(WHAT THE EXERCISE ASKS):
From the text on errors in smart contracts, list the three main categories into which possible solutions can be classified.

(EXCERPTED TEXT):
______________________________

It has been estimated that, on average, software developers make from 100 to 150 errors for every thousand lines of code [20]. In 2002, the National Institute of Standards and Technology (NIST) estimates that the economic costs of faulty software in the US is about tens of billions of dollars per year and represent approximately just under one percent of the Nation’s gross domestic product. The effects induced by errors in software development are even worse when such pieces of software are smart contracts. Indeed, it is usually impossible to change a smart contract once it has been deployed, the immutability being one of its main characteristics, so that errors are treated as intended behaviors. Moreover, smart contracts often store and manage critical data such as money, digital assets and identities. For this reason, smart contracts vulnerabilities and correctness are becoming important in literature [21]. Possible solutions can be classified into three main categories: (i) static analysis of EVM bytecode, (ii) automatic rectification of EVM bytecode and (iii) development of new languages for smart contracts.

______________________________

(DATA EXCERPTS):
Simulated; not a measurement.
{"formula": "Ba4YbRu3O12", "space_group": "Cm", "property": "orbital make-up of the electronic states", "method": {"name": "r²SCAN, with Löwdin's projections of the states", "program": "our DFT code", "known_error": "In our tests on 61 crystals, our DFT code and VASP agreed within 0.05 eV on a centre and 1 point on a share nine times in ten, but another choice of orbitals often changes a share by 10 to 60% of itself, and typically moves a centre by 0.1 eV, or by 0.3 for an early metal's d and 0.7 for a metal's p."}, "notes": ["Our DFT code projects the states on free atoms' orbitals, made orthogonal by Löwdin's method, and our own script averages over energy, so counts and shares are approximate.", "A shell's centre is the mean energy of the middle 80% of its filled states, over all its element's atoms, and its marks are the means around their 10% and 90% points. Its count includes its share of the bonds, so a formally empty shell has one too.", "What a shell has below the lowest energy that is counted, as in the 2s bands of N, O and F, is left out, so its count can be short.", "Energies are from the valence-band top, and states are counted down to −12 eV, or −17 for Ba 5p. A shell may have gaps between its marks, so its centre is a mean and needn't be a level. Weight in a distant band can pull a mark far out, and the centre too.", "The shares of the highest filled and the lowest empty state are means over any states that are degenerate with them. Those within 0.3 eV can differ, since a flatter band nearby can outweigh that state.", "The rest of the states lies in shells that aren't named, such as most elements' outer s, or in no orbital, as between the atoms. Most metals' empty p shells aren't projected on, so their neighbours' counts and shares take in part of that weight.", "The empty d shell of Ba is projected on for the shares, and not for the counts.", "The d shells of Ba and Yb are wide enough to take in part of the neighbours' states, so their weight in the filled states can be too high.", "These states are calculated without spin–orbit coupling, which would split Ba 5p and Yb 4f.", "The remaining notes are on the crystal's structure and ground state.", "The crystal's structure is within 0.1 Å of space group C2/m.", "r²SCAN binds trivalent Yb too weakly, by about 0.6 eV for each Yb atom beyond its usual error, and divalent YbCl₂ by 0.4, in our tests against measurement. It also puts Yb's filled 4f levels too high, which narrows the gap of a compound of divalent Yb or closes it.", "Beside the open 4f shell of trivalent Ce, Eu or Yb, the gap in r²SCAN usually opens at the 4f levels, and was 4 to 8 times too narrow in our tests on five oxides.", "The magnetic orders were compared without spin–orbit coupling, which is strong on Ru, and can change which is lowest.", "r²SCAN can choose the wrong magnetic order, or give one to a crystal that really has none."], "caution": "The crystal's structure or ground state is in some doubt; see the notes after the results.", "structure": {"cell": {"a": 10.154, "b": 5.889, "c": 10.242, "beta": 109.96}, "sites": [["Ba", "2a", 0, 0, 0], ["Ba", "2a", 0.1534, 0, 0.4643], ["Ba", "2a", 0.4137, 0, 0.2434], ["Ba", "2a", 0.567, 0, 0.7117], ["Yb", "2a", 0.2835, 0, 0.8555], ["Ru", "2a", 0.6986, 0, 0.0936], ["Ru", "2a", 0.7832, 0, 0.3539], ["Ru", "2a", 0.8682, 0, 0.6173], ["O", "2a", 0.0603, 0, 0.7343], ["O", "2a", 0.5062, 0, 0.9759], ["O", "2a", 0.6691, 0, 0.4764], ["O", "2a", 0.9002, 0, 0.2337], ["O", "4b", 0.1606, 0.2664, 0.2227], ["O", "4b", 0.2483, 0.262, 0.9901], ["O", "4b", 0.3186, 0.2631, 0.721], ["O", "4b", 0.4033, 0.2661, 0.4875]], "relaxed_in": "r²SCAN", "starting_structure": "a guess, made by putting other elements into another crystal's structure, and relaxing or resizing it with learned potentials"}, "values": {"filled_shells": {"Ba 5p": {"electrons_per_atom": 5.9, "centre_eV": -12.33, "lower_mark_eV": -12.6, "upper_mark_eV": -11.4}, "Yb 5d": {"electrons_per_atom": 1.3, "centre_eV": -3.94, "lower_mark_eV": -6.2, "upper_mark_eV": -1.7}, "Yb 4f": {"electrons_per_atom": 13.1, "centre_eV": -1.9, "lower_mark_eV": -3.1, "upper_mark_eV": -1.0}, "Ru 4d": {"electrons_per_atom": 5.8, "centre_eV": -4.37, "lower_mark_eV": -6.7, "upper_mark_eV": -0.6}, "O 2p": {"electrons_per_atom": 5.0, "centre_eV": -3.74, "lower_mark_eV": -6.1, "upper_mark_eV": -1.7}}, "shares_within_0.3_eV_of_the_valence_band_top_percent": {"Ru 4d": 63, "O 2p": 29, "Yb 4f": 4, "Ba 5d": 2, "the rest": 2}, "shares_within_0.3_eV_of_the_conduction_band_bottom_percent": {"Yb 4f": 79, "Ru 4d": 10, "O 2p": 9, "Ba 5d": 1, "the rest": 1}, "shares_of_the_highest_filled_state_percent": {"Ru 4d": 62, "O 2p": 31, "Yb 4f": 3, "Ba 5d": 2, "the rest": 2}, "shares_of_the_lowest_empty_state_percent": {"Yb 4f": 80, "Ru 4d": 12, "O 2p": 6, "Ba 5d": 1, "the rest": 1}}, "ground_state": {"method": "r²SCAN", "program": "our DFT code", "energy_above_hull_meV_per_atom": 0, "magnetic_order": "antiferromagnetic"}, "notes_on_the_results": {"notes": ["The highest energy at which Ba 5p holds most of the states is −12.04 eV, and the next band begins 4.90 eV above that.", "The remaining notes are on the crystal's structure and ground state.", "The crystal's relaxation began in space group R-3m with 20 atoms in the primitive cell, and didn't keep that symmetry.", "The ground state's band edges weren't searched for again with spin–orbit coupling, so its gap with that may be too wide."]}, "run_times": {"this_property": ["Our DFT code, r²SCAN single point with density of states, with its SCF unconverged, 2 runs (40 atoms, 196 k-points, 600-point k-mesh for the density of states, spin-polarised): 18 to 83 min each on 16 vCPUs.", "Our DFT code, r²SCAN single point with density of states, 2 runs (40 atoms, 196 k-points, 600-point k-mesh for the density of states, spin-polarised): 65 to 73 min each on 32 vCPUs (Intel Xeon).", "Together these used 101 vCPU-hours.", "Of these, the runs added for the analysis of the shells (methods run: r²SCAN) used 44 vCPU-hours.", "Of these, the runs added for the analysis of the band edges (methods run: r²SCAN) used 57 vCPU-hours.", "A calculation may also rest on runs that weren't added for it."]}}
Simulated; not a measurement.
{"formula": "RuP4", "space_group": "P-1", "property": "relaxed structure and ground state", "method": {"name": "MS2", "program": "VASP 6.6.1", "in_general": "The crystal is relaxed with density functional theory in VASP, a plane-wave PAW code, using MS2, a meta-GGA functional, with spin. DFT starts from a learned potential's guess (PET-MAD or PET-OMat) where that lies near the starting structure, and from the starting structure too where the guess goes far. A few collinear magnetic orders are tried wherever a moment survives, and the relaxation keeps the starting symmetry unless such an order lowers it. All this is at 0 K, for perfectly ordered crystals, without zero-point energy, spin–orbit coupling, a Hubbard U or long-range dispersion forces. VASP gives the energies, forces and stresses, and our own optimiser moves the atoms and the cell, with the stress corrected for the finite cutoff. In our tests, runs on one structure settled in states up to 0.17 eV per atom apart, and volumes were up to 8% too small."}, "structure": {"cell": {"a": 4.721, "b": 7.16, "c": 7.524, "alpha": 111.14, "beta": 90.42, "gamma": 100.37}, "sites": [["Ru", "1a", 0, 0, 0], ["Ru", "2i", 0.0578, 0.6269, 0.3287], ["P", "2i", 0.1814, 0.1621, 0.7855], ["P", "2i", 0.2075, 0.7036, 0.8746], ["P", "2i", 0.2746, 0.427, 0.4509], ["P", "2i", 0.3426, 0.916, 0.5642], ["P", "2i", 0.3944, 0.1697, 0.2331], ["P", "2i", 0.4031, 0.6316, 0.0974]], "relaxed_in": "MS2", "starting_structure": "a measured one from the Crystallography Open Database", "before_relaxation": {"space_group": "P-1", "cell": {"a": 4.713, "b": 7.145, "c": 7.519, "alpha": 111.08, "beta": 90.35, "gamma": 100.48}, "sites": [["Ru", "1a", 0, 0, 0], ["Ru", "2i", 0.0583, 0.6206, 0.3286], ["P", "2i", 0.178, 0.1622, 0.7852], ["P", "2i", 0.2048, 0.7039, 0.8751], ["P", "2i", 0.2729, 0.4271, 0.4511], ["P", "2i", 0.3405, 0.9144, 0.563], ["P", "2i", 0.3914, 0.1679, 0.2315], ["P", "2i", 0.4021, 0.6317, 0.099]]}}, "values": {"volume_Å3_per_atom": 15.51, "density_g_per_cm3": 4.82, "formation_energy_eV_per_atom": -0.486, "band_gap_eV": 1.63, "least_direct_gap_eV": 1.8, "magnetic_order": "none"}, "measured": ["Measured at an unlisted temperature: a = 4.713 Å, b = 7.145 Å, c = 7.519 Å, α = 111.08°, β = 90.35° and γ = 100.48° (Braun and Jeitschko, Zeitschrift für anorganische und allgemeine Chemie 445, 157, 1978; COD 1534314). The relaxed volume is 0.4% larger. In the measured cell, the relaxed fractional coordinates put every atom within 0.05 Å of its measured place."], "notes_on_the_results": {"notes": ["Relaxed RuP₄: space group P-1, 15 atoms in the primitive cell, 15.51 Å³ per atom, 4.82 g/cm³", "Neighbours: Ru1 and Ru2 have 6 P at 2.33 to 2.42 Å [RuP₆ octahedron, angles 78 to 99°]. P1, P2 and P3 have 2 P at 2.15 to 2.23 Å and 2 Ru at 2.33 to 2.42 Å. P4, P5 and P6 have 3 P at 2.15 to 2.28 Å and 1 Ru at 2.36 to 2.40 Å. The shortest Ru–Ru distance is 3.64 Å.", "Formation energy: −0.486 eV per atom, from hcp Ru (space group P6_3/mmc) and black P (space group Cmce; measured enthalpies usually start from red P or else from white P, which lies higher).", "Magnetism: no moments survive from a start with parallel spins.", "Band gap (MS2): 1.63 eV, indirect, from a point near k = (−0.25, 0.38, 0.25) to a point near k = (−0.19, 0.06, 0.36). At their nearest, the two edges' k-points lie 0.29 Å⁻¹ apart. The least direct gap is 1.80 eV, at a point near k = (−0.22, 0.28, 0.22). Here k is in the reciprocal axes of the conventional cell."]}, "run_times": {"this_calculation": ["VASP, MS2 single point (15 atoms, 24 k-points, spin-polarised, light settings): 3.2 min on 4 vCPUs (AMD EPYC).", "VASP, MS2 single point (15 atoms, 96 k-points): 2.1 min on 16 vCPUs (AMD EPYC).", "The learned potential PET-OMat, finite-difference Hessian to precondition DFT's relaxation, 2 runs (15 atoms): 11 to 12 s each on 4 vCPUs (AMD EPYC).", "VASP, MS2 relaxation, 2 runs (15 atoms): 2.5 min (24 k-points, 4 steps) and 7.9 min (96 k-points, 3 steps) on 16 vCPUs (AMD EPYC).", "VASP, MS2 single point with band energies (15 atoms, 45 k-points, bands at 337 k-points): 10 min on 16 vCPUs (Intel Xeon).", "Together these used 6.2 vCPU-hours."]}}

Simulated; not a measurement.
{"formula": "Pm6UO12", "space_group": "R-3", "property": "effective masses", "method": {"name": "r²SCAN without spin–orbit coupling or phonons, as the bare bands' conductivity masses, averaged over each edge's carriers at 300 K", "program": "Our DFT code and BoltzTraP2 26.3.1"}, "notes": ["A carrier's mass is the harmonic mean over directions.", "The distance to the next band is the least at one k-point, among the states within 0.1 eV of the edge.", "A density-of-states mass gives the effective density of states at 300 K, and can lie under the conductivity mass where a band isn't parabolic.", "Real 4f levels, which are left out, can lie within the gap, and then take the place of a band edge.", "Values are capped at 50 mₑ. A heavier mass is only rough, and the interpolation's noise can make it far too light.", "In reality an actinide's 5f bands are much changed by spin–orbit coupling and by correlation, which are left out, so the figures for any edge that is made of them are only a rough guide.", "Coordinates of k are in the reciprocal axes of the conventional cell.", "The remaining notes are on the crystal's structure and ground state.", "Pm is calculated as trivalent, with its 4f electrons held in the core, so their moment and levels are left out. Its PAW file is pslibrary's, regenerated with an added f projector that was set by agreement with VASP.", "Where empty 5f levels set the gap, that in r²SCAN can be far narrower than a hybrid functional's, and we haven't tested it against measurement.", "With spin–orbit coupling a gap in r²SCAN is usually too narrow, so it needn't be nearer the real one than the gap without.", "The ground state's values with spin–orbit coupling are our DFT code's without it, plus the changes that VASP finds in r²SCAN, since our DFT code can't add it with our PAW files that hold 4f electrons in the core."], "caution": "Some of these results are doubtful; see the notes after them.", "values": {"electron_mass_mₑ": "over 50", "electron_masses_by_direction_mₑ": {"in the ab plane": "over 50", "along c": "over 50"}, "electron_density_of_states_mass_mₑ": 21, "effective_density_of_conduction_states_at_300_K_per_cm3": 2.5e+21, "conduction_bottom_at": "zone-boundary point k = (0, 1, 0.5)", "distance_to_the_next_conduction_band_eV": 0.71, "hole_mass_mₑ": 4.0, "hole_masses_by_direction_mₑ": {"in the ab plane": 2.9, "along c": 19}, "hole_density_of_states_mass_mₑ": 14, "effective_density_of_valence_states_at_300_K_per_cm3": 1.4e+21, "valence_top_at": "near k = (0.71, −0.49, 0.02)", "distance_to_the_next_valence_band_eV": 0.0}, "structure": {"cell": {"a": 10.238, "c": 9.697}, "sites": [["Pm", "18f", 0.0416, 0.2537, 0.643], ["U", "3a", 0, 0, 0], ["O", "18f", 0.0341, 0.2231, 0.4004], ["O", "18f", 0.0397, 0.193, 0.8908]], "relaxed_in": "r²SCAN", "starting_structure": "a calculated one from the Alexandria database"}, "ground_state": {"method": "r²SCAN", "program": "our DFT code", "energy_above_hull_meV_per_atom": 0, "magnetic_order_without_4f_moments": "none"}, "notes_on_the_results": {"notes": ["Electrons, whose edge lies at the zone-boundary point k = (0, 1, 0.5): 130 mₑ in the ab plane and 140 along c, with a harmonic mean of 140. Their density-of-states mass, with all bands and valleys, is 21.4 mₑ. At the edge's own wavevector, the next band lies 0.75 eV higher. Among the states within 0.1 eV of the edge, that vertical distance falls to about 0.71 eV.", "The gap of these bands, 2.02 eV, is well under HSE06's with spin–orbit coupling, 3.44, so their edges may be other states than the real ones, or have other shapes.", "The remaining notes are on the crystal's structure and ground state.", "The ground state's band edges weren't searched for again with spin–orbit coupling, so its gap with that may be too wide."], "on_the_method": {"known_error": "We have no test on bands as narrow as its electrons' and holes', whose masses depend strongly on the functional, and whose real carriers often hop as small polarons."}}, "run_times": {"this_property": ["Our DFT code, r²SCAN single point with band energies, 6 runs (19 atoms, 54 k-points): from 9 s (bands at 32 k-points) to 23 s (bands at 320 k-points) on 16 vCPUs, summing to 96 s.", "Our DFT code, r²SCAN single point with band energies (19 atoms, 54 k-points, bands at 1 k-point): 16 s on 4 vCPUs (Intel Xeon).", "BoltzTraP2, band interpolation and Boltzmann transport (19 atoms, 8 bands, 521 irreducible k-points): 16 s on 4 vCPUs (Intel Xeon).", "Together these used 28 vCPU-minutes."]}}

______________________________

(EXPECTED ANSWER):
- static analysis of EVM bytecode
- automatic rectification of EVM bytecode
- development of new languages for smart contracts